Which merely confirmed my suspicions. All along, since joining LinkedIn about three years ago, since joining Facebook a year ago, I’ve wondered if there’s any point to all this professional and social networking. I’ve accumulated 78 LinkedIn connections and can boast 100-percent profile completeness, yet I’ve never had a single assignment as the result of it.
Of my links in that network, one woman boasts over 500 connections of her own. We worked as copywriters at the same company a decade ago, but I’ve never encountered her since. She’s a food writer. That could mean we still have grease in common: bacon, on her part, axle on mine. (I’ve had the same tub of axle grease for more than 30 years—just try that with bacon!)

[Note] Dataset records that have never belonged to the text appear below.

r²SCAN with spin–orbit coupling gives C16H28Mg3N2O24 [P-1, No. 2] a r2SCAN band gap with spin-orbit coupling of 3.42 eV.
DFT (r2SCAN) gives KPmO2 [R-3m] a m_e* of 0.70 m_e.
DFT (r2SCAN) gives InNiLa [P-62m, No. 189] a Bader partial charge averaged over La sites of 1.30 e, a Bader partial charge averaged over Ni sites of -0.95 e and a Bader partial charge averaged over In sites of -0.35 e.
DFT (r2SCAN) gives Hf5Al11 [P4mm] a (ρλ)_max (worst transport axis) of 63.3 ×10⁻¹⁶ Ω m².
DFT (r2SCAN) predicts that α-hafnium tungstate has a m_e* of 3.80 m_e.
DFT (r2SCAN) predicts that ordered Hf0.5Zr4.5In [P4/mmm, No. 123] has a lightness (L*) of 80, a CIELAB a* of 1, a colour coordinate b* of 3 and a CIE 1976 a,b chroma of 3.
DFT (r2SCAN) gives CdHgCaF6 [P4_2nm, No. 102] a hole effective mass in the ab plane of 2.6 m_e and a hole effective mass along c of 18 m_e.
DFT (r2SCAN) predicts that Sn3Sc10Te3 [P-62m, No. 189] has a (ρλ)_max (worst transport axis) of 49.1 ×10⁻¹⁶ Ω m² and a spin polarisation of the current of 61 %.
r²SCAN+U gives Zn2MnP2O8 [P-1, No. 2] an elastic modulus c11 of 183 GPa, an elastic modulus c12 of 79.1 GPa, an elastic modulus c13 of 63.8 GPa, an elastic modulus c22 of 108 GPa, an elastic modulus c23 of 69.0 GPa and an elastic modulus c33 of 137 GPa.
r²SCAN+rVV10 shifted to the HSE06 gap predicts that InMnCuTe3 [Cm, No. 8] has a calculated absorption threshold measured from the band-gap energy of 0.08 eV, a lowest photon energy with direct absorption coefficient α_dir ≥ 10 μm⁻¹ of 2.00 eV, a direct absorption coefficient at 589 nm of 12 per μm and an ideal solar conversion efficiency of a 0.5 micron thick PV cell without phonon-assisted absorption of 28.9 %.
hybrid DFT (HSE06) gives CoCl3F4 [P-1, No. 2] a calculated smallest direct gap of 0.59 eV.
r²SCAN+U+rVV10 predicts that CoPbK2Cl6 [P-1, No. 2] has an average volume per atom of 27 Å³ per atom.
DFT (r2SCAN) predicts that KYNb6F18 [R3] has a ΔE_f of -3.2 eV atom⁻¹.
r²SCAN+rVV10 gives Ag3BaTe3 [P6_3/m, No. 176] an imaginary dielectric function ε_2 (interband only) at 0.5 eV of 11, an imaginary dielectric function ε_2 (interband only) at 0.75 eV of 11, an imaginary dielectric function ε_2 (interband only) at 1 eV of 6.1, an imaginary dielectric function ε_2 (interband only) at 1.25 eV of 4.9, an imaginary dielectric function ε_2 (interband only) at 1.5 eV of 3.7 and an imaginary dielectric function ε_2 (interband only) at 2 eV of 0.30.
DFT (r2SCAN) gives InPt4Sr2As3 [P-4m2, No. 115] an unscreened Drude plasma energy of 4.17 eV, a lowest principal unscreened plasma frequency of 3.06 eV, a position of the lowest plasmon resonance of 13.71 eV, a −Re(ε)/Im(ε) at a wavelength of 633 nm of 0.21, a solar absorptance α_s (opaque) of 44 % and a light transmittance τ_v of a 10 nm layer of 39 %.
DFT (r2SCAN) predicts that Al5Ag3Ca2 [P-4m2, No. 115] has an average Bader volume of Ca of 14.7 Å^3, an average Bader volume of Ag of 26.4 Å^3 and an average Bader volume of Al of 19.9 Å^3.
DFT (r2SCAN) predicts that Na2SnB2O6 [R-3, No. 148] has an electric field gradient V_zz at B of 2.80 ×10²¹ V/m², a (V_xx − V_yy)/V_zz at the B site of 0.00, a magnitude of the B quadrupole coupling constant of 2.75 MHz, a frequency of the uppermost B NQR line of 1.37 MHz, an electric field gradient V_zz at O of -8.10 ×10²¹ V/m² and a (V_xx − V_yy)/V_zz at the O site of 0.96.
DFT (r2SCAN) predicts that CoTaTi [Fmmm, No. 69] has a N(E_F) with SOC of 0.87 per eV per atom and a spin-orbit-corrected cohesive energy E_coh of 5.77 eV atom⁻¹.
r²SCAN+U gives NiMgNa2F6 [P2_1/c, No. 14] a Ni 3d PDOS per atom integrated over occupied states of 8.1, a VBM-referenced center of mass of the occupied Ni 3d partial DOS of -1.38 eV, a F 2p PDOS per atom integrated over occupied states of 5.8 and a VBM-referenced center of mass of the occupied F 2p partial DOS of -2.61 eV.
r²SCAN+rVV10 predicts that Zr3LiSe6 [P-3m1, No. 164] has a real part ε_1 of the complex permittivity for 633 nm light of 15 and an imaginary part of the relative permittivity at 633 nm of 10.
r²SCAN+rVV10 predicts that C15H11I2MnN3 [C2/c, No. 15] has an electric field gradient V_zz at Mn of 4.79 ×10²¹ V/m², a (V_xx − V_yy)/V_zz at the Mn site of 0.45, a magnitude of the Mn quadrupole coupling constant of 38.2 MHz, a frequency of the uppermost Mn NQR line of 11.1 MHz, an electric field gradient V_zz at I of 20.3 ×10²¹ V/m² and a (V_xx − V_yy)/V_zz at the I site of 0.24.
DFT (r2SCAN) predicts that OsZrGe [P-62m, No. 189] has a minimum Os–Ge interatomic distance of 2.52 angstrom and a minimum Zr–Ge interatomic distance of 2.78 angstrom.
DFT (r2SCAN) gives MoW4V4 [I4/mmm, No. 139] an electric field gradient V_zz at V of -0.23 ×10²¹ V/m², a (V_xx − V_yy)/V_zz at the V site of 1, a magnitude of the V quadrupole coupling constant of 0.294 MHz, a frequency of the uppermost V NQR line of 0.056 MHz, an electric field gradient V_zz at W of -3.40 ×10²¹ V/m² and a (V_xx − V_yy)/V_zz at the W site of 0.46.
DFT (r2SCAN) gives V2InYO8 [I-4m2, No. 119] an average Bader volume of Y of 11.7 Å^3, an average Bader volume of In of 11.3 Å^3, an average Bader volume of V of 7.4 Å^3 and an average Bader volume of O of 14.4 Å^3.
DFT (r2SCAN) gives ZrPdIn5 [P4/mmm] an average Bader volume of Zr of 17.7 Å^3, an average Bader volume of Pd of 20.6 Å^3 and an average Bader volume of In of 23.4 Å^3.
DFT (r2SCAN) predicts that Sm4O4Se3 [Amm2, No. 38] has a B_0 of 92 GPa.
r²SCAN+rVV10 predicts that the 119Sn Mössbauer spectrum of tin sesquiselenide [R-3c, No. 167] has a Sn Mössbauer isomer shift with respect to CaSnO3 or SnO2 of 2.69 mm/s, a Mössbauer quadrupole splitting of tin of -0.11 mm/s, an electric field gradient V_zz at Sn of 1.35 ×10²¹ V/m² and a (V_xx − V_yy)/V_zz at the Sn site of 0.00.
r²SCAN+rVV10 gives Ac2GeCl2 [P-3m1, No. 164] a minimum Ac–Cl interatomic distance of 3.07 angstrom and a minimum Ac–Ge interatomic distance of 3.22 angstrom.
r²SCAN with spin–orbit coupling predicts that Ag5BiTe4 [Pmmn] has a spin-splitting energy ΔE (VB) of 0.00 meV, a VB spin-splitting coefficient α of 0.00 eV Å, a conduction-band spin splitting of 0.00 meV and a conduction-band spin-splitting constant α of 0.00 eV Å.
r²SCAN+U gives Ti2LaBaO5 [P4/mmm, No. 123] (remark: metallic, and in good metals electrons carry most of the heat) an electronic thermal conductivity at room temperature from the Wiedemann–Franz law (r2SCAN) of 14 W/(m K), a Pugh's ratio B/G of 1.90, a longitudinal sound velocity of 6.54 km s⁻¹, a transverse wave speed c_T of 3.64 km s⁻¹, a mean acoustic wave velocity of 4.05 km s⁻¹, a Debye temperature (Θ_D) of 505 K and a minimum lattice thermal conductivity of 1.3 W/(m K).
DFT (r2SCAN) predicts that GaTiNi2 [P6_3/mmc, No. 194] has a density of electronic states at ε_F of 0.64 per eV per atom.
DFT (r2SCAN) predicts that Pd7Sc3Si4 [C2/m, No. 12] has a real part ε_1 of the complex permittivity for 633 nm light of 1.7 and an imaginary part of the relative permittivity at 633 nm of 20.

DFT results

We ran r²SCAN on Ni5B3O9F [#8] and found that its magnetization M is 0.33 Bohr magnetons per atom.

We ran PBEsol on In2AlAsSb2 [#156] (biaxially strained by +1.6% in the (0001) plane, cell otherwise fixed) and found that its mean nearest-neighbour (NN) spacing is 2.709 Å, its shortest As–X distance (X in the first shell) is 2.664 Å and its maximum first-shell As–neighbour separation r_max is 2.664 Å.

When farringtonite-type Co3P2O8 [P21/c] is calculated with r²SCAN, the highest spin magnetic moment among all atomic sites is 2.750 μ_B. Experimentally, it has an ordered moment of 3.77 μB (single crystal, for Co, 4.2 K, single-crystal neutron diffraction).

We ran LDA on Ba2BiTaO6 [#38] (relaxed from the Cm phase) and found that its calculated minimum direct band gap is 0.751 eV. In experiments on Ba2BiTaO6 (R-3), the band gap is 3.2 eV (film, 40 nm, optical absorption).

When Cd8Se3Te5 [Pm] (-1.2% uniaxial strain along [010]) is calculated with PBE, the energy relative to the unstrained structure is 0.609 meV/atom and the σ (uniaxial, tension positive) is -0.489 GPa.

We ran PBE on ZrNb5 [#10] and found that its unit-cell parameter a is 2.936 Å, its b-axis length is 4.668 Å, its unit-cell edge length c is 8.225 Å, its crystal density is 8.187 g/cc, its mean nearest-neighbour (NN) spacing is 2.838 Å and its conventional unit-cell parameter β is 90.50 deg.

When SnSSe [#156] (P3m1 site ordering, fraction of unlike pairs = 40%) is calculated with r2SCAN+D3(BJ), the calculated E_g is 1.11 eV. As measured, SnSSe (alloy, P-3m1) has a band gap of 1.59 eV (nanostructure, diffuse reflectance).

When In3P2As [Cm] (-1% biaxial strain in the (001) plane) is calculated with PBE, the mean atomic volume is 27.4 A^3/atom.

We ran LDA on a 2D sheet of CoRhS2Br2 and found that its mean nearest-neighbour (NN) spacing is 2.304 Å, its thickness t measured between outermost atomic centres is 5.480 Å, its unit-cell parameter a is 3.402 Å, its b-axis length is 4.443 Å and its mean distance between the rhodium site and the 6 closest atoms is 2.363 Å.

When Ge3C [#115] is calculated with PBEsol (remark: doubtful), the N(E) within ~0.2 eV of E_F is 0.075 states/eV per atom.

When CdV2B2O7 [R-3c] is calculated with PBE+U, the highest spin magnetic moment among all atomic sites is 1.880 μ_B.

When Ga4Al2P5Sb [#8] ((010) plane strained biaxially by +1.6%) is calculated with HSE06@PBE, the calculated minimum direct band gap is 1.184 eV.

We ran HSEsol on HfTiO4 [P21] and found that its calculated minimum direct band gap is 4.049 eV.

We ran r²SCAN on MgZn2Te3 [P63mc] and found that its calculated E_g is 1.90 eV.

When RuIr4Co3 [#3] is calculated with PBEsol, the ΔH_f is 0.06 eV per atom.

When NaMgAs [P4/nmm] (-0.75% biaxial strain in the (001) plane) is calculated with PET-OMAD-S (machine-learned potential), the mean atomic volume is 22.5 A^3/atom. In experiments on unstrained NaMgAs (P4/nmm), the volume is 23.18 Å³/atom (diffraction).

We ran r²SCAN on TiSiC2 [#156] (P3m1 site ordering, fraction of unlike pairs = 38%) (remark: doubtful: it includes the strain energy of another functional's geometry) and found that its energy relative to the P63mc ordering is -15.55 meV/atom.

We ran PBE on BaCu2PI [#107] and found that its mean atomic volume is 25.5 A^3/atom.

When Ti2P2As3Br3 [#8] is calculated with PBE+D3(BJ), the crystal density is 4.722 g/cc, the mean nearest-neighbour (NN) spacing is 2.377 Å, the unit-cell parameter a is 6.667 Å, the b-axis length is 10.87 Å, the unit-cell edge length c is 6.277 Å and the conventional unit-cell parameter β is 105.9 deg.

When Cs2ZrF4Br2 [#123] is calculated with PBEsol, the ΔH_f is -2.67 eV per atom.

When Sn2BiTaO6 [#25] is calculated with vdW-DF-C09 (remark: doubtful: it includes the strain energy of another functional's geometry), the ΔH_f is -1.81 eV per atom.

We ran PBE on Ce3GaBr3 [#221] and found that its magnetization M is 0.48 Bohr magnetons per atom.

We ran optB88-vdW on a 2D sheet of aluminum monosulfide (lattice parameters set to GaS values) and found that its calculated minimum direct band gap is 2.847 eV.

When PZT 50/50 [#99] (under uniaxial strain of -1% in the [001] direction) is calculated with GLLB-SC, the calculated E_g is 4.21 eV.

We ran PBE on Al2PSb [#160] (under uniaxial strain of -1% in the [0001] direction) and found that its mean atomic volume is 25.1 A^3/atom.

When BiAgO2 [P63/mmc] is calculated with HSE03, the calculated E_g is 1.50 eV.

When LaAgO3 [#221] (external pressure of 10 GPa) is calculated with rSCAN, the mean atomic volume is 12.6 A^3/atom.

We ran revPBE on nickel diphosphide [#58] and found that its ΔH_f is -0.34 eV per atom. In the lab, NiP2 (C2/c) shows a formation enthalpy of -129 kJ/mol (powder, thermochemical tables).

We ran GFN1-xTB (tight binding) on SiGe [#45] ((001) plane strained biaxially by +2.4%) and found that its mean atomic volume is 22.1 A^3/atom.

When Pb4GeSn3 [#3] is calculated with MS2 (remark: doubtful: it includes the strain energy of another functional's geometry), the ΔH_f is 0.21 eV per atom.

When CdI2-type hafnium diselenide (biaxially strained by -4.5% in the (0001) plane, cell otherwise fixed) is calculated with rev-vdW-DF2, the lowest zone-centre optic mode frequency (negative when imaginary) is 109.8 1/cm.

We ran SCAN on Li3La [#123] and found that its N(E) within ~0.2 eV of E_F is 1.432 states/eV per atom, its mean carrier speed at the Fermi energy is 1.814 10⁵ m/s and its energy difference ΔE with respect to the Fm-3m phase is 78.50 meV/atom.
Computed values

Q: What does DFT (r2SCAN) give for a neutral H interstitial in VCo8 in I4/mmm (27-atom cell, V-rich) (remark: doubtful)?
A: The E_f is 0.3 eV.

Q: What does hybrid DFT (HSE06) give for the (11-20) surface of Sr2PtNiO6 in R-3 (8.3 Å film) (remark: doubtful)?
A: The calculated minimum direct band gap is 0.459 eV.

Another of my links is to a nurse who blogs for AnnArbor.com, specializing in issues related to aging. She connected with me when my byline appeared on the site. I’m one of her 419 connections. Without the daily paper coming to my door, I don’t even read the sports any longer, and I sure haven’t been going online to look for her blogs.
Yet another link is to an ad man with 315 connections. I honestly have no idea how I know him, if I do know him, nor the account his agency handles. If I drop him as a connection, would he notice? If he noticed, would he care?
It’s impossible. I don’t know how to drop a LinkedIn connection. I’m eternally wedded to him and these others.
I have dared to delete a couple of Facebook friends, whom I friended or accepted late at night after a copious quantity of beer. So far, as the result of my daring action, of my assertive defiance, no package bomb has been left at my door nor vitriol smeared around the Internet.
Soon after the first actual meeting with a virtual friend, a second similar incident occurred. It was with Lauren Fix, another journalist who specializes in automotive subjects, and it went much better. (She’s a gracious person, and I don’t think she’ll mind being mentioned.) Facebook had suggested her as a friend, and my invite was accepted. So I recognized her on the way out of a Chevrolet press event, introduced myself, and ended up talking shop. Lauren is frequently interviewed on TV and radio, and I was interested to know how that got started. And I marveled when she told me that her networking on Facebook (788 friends) and LinkedIn (more than 500 connections) has led to real freelance assignments.
We sat together during a GMC presentation the next morning. They rolled out their concept “urban utility” vehicle, called the Granite. I leaned near and whispered, “If it’s used to transport cheerleaders, is it the Pomegranate?” Lauren seemed to come just that close to belly-laughing, which would certainly have interrupted the occasion’s solemnity. How I wish she had!
I saw her again two days ago at the Detroit auto show. We spoke vaguely of collaborating on a project. Undoubtedly, a major new syndicate is in the offing, and I owe it all to social networking.